Exercise prompt -
With "orthorhombic" as the search word, show every line of the material that has it.

Data under study -
::::

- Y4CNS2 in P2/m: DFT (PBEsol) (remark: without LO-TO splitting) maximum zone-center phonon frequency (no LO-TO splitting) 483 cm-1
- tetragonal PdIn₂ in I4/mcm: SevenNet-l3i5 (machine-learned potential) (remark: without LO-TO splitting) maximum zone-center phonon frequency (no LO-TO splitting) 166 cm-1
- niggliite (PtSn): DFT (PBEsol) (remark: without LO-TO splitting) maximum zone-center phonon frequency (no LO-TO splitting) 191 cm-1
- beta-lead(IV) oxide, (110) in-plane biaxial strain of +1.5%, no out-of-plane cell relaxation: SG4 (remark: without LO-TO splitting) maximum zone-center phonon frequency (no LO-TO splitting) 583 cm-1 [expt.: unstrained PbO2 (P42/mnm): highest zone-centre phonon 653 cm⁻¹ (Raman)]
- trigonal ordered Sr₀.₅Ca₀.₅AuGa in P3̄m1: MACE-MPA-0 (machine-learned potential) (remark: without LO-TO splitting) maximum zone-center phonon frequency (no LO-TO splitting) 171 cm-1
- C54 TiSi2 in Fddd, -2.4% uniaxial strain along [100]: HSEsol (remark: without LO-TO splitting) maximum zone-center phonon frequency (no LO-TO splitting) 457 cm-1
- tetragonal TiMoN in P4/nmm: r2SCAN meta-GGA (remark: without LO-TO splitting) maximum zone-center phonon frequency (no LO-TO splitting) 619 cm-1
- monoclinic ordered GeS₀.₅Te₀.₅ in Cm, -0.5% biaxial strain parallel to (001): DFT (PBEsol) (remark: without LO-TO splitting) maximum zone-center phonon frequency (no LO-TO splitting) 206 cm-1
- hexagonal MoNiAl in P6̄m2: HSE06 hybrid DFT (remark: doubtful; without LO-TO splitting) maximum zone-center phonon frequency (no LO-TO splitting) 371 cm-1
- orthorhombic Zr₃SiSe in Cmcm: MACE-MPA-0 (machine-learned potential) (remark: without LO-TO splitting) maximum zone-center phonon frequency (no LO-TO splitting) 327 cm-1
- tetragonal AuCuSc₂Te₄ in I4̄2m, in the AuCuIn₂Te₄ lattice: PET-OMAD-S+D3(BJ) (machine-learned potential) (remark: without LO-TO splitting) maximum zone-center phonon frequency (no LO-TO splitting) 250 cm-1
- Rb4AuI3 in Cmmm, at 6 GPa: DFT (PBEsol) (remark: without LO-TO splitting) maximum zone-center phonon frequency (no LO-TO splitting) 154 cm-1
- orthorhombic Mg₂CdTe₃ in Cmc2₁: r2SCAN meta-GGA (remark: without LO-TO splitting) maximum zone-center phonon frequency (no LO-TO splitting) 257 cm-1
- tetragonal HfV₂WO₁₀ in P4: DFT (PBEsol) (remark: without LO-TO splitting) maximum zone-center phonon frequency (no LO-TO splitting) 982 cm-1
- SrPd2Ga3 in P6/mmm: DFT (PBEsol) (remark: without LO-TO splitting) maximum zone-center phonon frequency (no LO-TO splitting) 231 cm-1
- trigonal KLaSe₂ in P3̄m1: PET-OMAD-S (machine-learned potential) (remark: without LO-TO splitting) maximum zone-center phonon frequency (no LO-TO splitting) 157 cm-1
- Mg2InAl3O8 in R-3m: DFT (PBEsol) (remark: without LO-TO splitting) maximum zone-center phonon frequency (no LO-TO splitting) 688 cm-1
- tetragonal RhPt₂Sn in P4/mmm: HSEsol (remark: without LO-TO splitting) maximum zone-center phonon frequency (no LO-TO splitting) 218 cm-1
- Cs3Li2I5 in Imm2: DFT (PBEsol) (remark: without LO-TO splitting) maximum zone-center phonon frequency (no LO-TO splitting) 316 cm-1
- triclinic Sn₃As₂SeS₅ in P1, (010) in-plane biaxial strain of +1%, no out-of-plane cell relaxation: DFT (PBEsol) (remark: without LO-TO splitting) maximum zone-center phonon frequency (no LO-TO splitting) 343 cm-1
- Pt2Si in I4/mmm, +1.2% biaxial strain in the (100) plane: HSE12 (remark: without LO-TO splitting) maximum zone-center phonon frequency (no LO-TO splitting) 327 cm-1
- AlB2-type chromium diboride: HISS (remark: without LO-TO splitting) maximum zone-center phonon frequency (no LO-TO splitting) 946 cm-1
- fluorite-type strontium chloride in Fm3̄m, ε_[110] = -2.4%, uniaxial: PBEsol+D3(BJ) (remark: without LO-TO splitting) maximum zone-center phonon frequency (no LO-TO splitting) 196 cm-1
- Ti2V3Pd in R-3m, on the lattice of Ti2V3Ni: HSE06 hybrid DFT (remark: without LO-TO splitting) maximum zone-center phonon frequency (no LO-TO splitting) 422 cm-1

::::

Exercise output -
- orthorhombic Zr₃SiSe in Cmcm: MACE-MPA-0 (machine-learned potential) (remark: without LO-TO splitting) maximum zone-center phonon frequency (no LO-TO splitting) 327 cm-1
- orthorhombic Mg₂CdTe₃ in Cmc2₁: r2SCAN meta-GGA (remark: without LO-TO splitting) maximum zone-center phonon frequency (no LO-TO splitting) 257 cm-1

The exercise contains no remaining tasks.